» TASK:
From the text about tracking archive documents in an Excel master file, list every city or region it names, leaving out institutions and giving each place once.

I use the Excel master file to keep tabs on documents. I note if a document is available in multiple locations or if it has even been published in a book. I also keep track of which documents I was allowed to print; if my request to print was denied, I mark that down (looking for patterns, to no avail).

At some point in my research I had to start taking note of something I hadn’t anticipated: whether a document was still available to view at the Shanghai Municipal Archives.

I remember the first time I encountered this problem. I returned to Shanghai in June 2014 for my second research trip and wanted to look at B127-1-359, a folder on the early stages of the campaign to relocate “educated youth” to Xinjiang in the 1960s. While I had transcribed most of the folder’s contents, I thought the evidence was so important that I should just double check if I missed anything. I plugged the number in to the computer, and nothing came up.

My days spent in coffee shops in Beijing this week with the Excel master file constantly open, I noticed how often the phrase “Removed from Archive” appears. The experience of re-classified documents is frustrating for an individual researcher, and it raises some difficult to resolve dilemmas for historians.

» INPUT DATA:

0.4171, 0.1507, 0.5491], ["Al", 0.1274, 0.663, 0.7162], ["Al", 0.1897, 0.6106, 0.8974], ["N", 0.0175, 0.9848, 0.8969], ["Al", 0.3797, 0.2887, 0.7066], ["O", 0.629, 0.5079, 0.8688], ["O", 0.0499, 0.1764, 0.9592], ["N", 0.9445, 0.8936, 0.967], ["Al", 0.9959, 0.5655, 0.7766], ["O", 0.4168, 0.4166, 0.8792], ["Al", 0.1296, 0.9082, 0.8637], ["O", 0.781, 0.9836, 0.635], ["N", 0.9345, 0.1493, 0.684], ["O", 0.3088, 0.714, 0.7948], ["O", 0.8032, 0.1163, 0.91], ["Al", 0.3305, 0.3275, 0.6101], ["O", 0.8863, 0.609, 0.658], ["O", 0.4856, 0.2777, 0.7459], ["Al", 0.8914, 0.3641, 0.7846], ["Al", 0.6681, 0.01, 0.7675], ["N", 0.7505, 0.1263, 0.5511], ["O", 0.8548, 0.4808, 0.7545], ["Al", 0.5406, 0.1511, 0.8411], ["N", 0.1087, 0.4775, 0.9257], ["O", 0.1074, 0.5193, 0.6941], ["N", 0.5119, 0.7702, 0.9083], ["O", 0.9138, 0.3277, 0.4533], ["Al", 0.1801, 0.5117, 0.4999], ["O", 0.4593, 0.63, 0.8427], ["Al", 0.087, 0.7314, 0.6152], ["O", 0.548, 0.6043, 0.5885], ["Al", 0.3306, 0.9895, 0.8214], ["Al", 0.5289, 0.1034, 0.9236], ["N", 0.8254, 0.2471, 0.7579], ["O", 0.2462, 0.2348, 0.9139], ["O", 0.1543, 0.5695, 0.769], ["O", 0.9518, 0.7031, 0.9016], ["O", 0.4957, 0.2237, 0.8908], ["O", 0.7467, 0.0394, 0.7231], ["O", 0.8337, 0.5267, 0.9507], ["Al", 0.3029, 0.113, 0.6713], ["O", 0.2337, 0.5509, 0.8504], ["O", 0.2904, 0.6399, 0.9353], ["O", 0.4254, 0.3347, 0.9621], ["O", 0.7116, 0.6639, 0.9039], ["O", 0.0052, 0.4279, 0.8081], ["O", 0.1938, 0.9998, 0.9531], ["Al", 0.3731, 0.5117, 0.8403], ["Al", 0.8617, 0.6951, 0.7018], ["O", 0.1498, 0.798, 0.7433], ["O", 0.3471, 0.667, 0.5489], ["O", 0.4562, 0.0684, 0.5923], ["Al", 0.8794, 0.1148, 0.7316], ["O", 0.0808, 0.5829, 0.6159], ["Al", 0.6334, 0.1118, 0.5166], ["O", 0.1196, 0.0621, 0.5609], ["N", 0.1871, 0.8068, 0.5798], ["O", 0.2967, 0.6336, 0.7158], ["N", 0.4017, 0.2532, 0.6526], ["O", 0.292, 0.4319, 0.4753], ["O", 0.1861, 0.6581, 0.4904], ["Al", 0.9719, 0.5733, 0.9352], ["N", 0.0288, 0.4838, 0.4908], ["O", 0.313, 0.1088, 0.5122], ["Al", 0.0045, 0.5198, 0.6561], ["O", 0.128, 0.9939, 0.709], ["Al", 0.0472, 0.018, 0.9511], ["O", 0.8607, 0.8413, 0.6851], ["O", 0.3987, 0.061, 0.9409], ["Al", 0.8905, 0.2777, 0.6608], ["Al", 0.75, 0.7983, 0.8252], ["O", 0.1695, 0.7513, 0.8693], ["Al", 0.7337, 0.9847, 0.8934], ["O", 0.5743, 0.6526, 0.7728], ["Al", 0.6005, 0.3664, 0.5311], ["Al", 0.7522, 0.3747, 0.7281], ["Al", 0.5715, 0.3714, 0.8759], ["N", 0.524, 0.4947, 0.5112], ["O", 0.8819, 0.5757, 0.5698], ["Al", 0.9878, 0.4966, 0.5468], ["Al", 0.1498, 0.9631, 0.5963], ["Al", 0.378, 0.3074, 0.9142], ["N", 0.4442, 0.8057, 0.6221], ["N", 0.8283, 0.886, 0.8635], ["O", 0.2722, 0.3876, 0.7166], ["Al", 0.5851, 0.6545, 0.8712], ["N", 0.7978, 0.6549, 0.8142], ["O", 0.8345, 0.2438, 0.611], ["Al", 0.7843, 0.1982, 0.8099], ["N", 0.6156, 0.6759, 0.9838], ["N", 0.7601, 0.3598, 0.6753], ["N", 0.2531, 0.9877, 0.6378], ["O", 0.3285, 0.1524, 0.724], ["Al", 0.2362, 0.7569, 0.5262], ["Al", 0.9077, 0.8979, 0.637], ["O", 0.7148, 0.7329, 0.6226], ["O", 0.1707, 0.2024, 0.6711], ["Al", 0.4806, 0.9237, 0.7109], ["O", 0.0547, 0.6516, 0.9732], ["Al", 0.9242, 0.8543, 0.9088], ["O", 0.1491, 0.0947, 0.4426], ["O", 0.6174, 0.1697, 0.9605], ["O", 0.6759, 0.3683, 0.5787], ["N", 0.4578, 0.0284, 0.6712], ["O", 0.944, 0.7802, 0.6073], ["Al", 0.6464, 0.7579, 0.9391], ["Al", 0.4065, 0.953, 0.626], ["Al", 0.3711, 0.9796, 0.4963], ["O", 0.658, 0.1194, 0.8056], ["Al", 0.5245, 0.3833, 0.7813], ["O", 0.4297, 0.8791, 0.8275], ["Al", 0.3009, 0.8083, 0.7526], ["O", 0.331, 0.8402, 0.6971], ["Al", 0.7565, 0.1073, 0.6045], ["Al", 0.9078, 0.6439, 0.8527], ["O", 0.9769, 0.6612, 0.7336], ["Al", 0.5045, 0.1417, 0.639], ["O", 0.8809, 0.1019, 0.8321], ["Al", 0.1518, 0.363, 0.6779], ["O", 0.8916, 0.5071, 0.8786], ["O", 0.8214, 0.3295, 0.8316], ["Al", 0.2204, 0.5193, 0.6012], ["O", 0.1273, 0.2573, 0.5036], ["Al", 0.9425, 0.1228, 0.8816], ["Al", 0.5869, 0.7166, 0.7232], ["O", 0.3923, 0.8212, 0.9842], ["Al", 0.105, 0.2986, 0.9213], ["O", 0.3899, 0.4633, 0.7874], ["N", 0.5185, 0.0049, 0.5045], ["Al", 0.7983, 0.2789, 0.5535], ["N", 0.5847, 0.0237, 0.8789], ["O", 0.296, 0.6321, 0.6301], ["O", 0.2616, 0.9512, 0.7756], ["O", 0.7122, 0.8978, 0.9388], ["Al", 0.6999, 0.3199, 0.628], ["Al", 0.9984, 0.3292, 0.4972], ["O", 0.7625, 0.91, 0.7889], ["Al", 0.5207, 0.8808, 0.8688], ["O", 0.6181, 0.8583, 0.7013], ["Al", 0.3932, 0.7426, 0.9401], ["Al", 0.3701, 0.6959, 0.6729], ["N", 0.2511, 0.0024, 0.8667], ["O", 0.1476, 0.4994, 0.5533], ["O", 0.5296, 0.2323, 0.5312]]}, "definitions": "The barrier for holes is the channel's valence edge less the insulator's, and that for electrons is the insulator's conduction edge less the channel's. By our own rule, the glass's valence edge passes over one filled level for every 20 anions, which in oxides usually puts it 0.2 to 0.7 eV under the highest, and with nitrogen can put it further. Its conduction edge passes over up to as many empty levels that are spread over fewer than ten atoms.", "run_times": ["r²SCAN and HSE06 on the channel's crystal in our DFT code (8 atoms): 279 s on 16 vCPUs (AMD EPYC).", "melt, quench and vibrations of the glass with PET-MAD, 6 runs (130 atoms): 1,934 to 3,005 s each on 4 vCPUs (AMD EPYC).", "r²SCAN relaxation of the glass in our DFT code, 6 runs (130 atoms): 76 to 394 s each on 16 vCPUs (AMD EPYC, Intel Xeon).", "levels of the glass in our DFT code, once with HSE06 and twice with dielectric-dependent PBE0, 6 runs (130 atoms): 138 to 437 s each on 16 vCPUs (AMD EPYC, Intel Xeon).", "melt and quench of the insulator on the channel with PET-MAD, 10 runs (276 atoms): 1,224 to 3,676 s each on 16 vCPUs (AMD EPYC).", "r²SCAN relaxation of the stack in our DFT code, 10 runs (276 atoms): 191 to 1,202 s each on 16 vCPUs (AMD EPYC, Intel Xeon)."]}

» WRITTEN RESPONSE:
Shanghai, Xinjiang, Beijing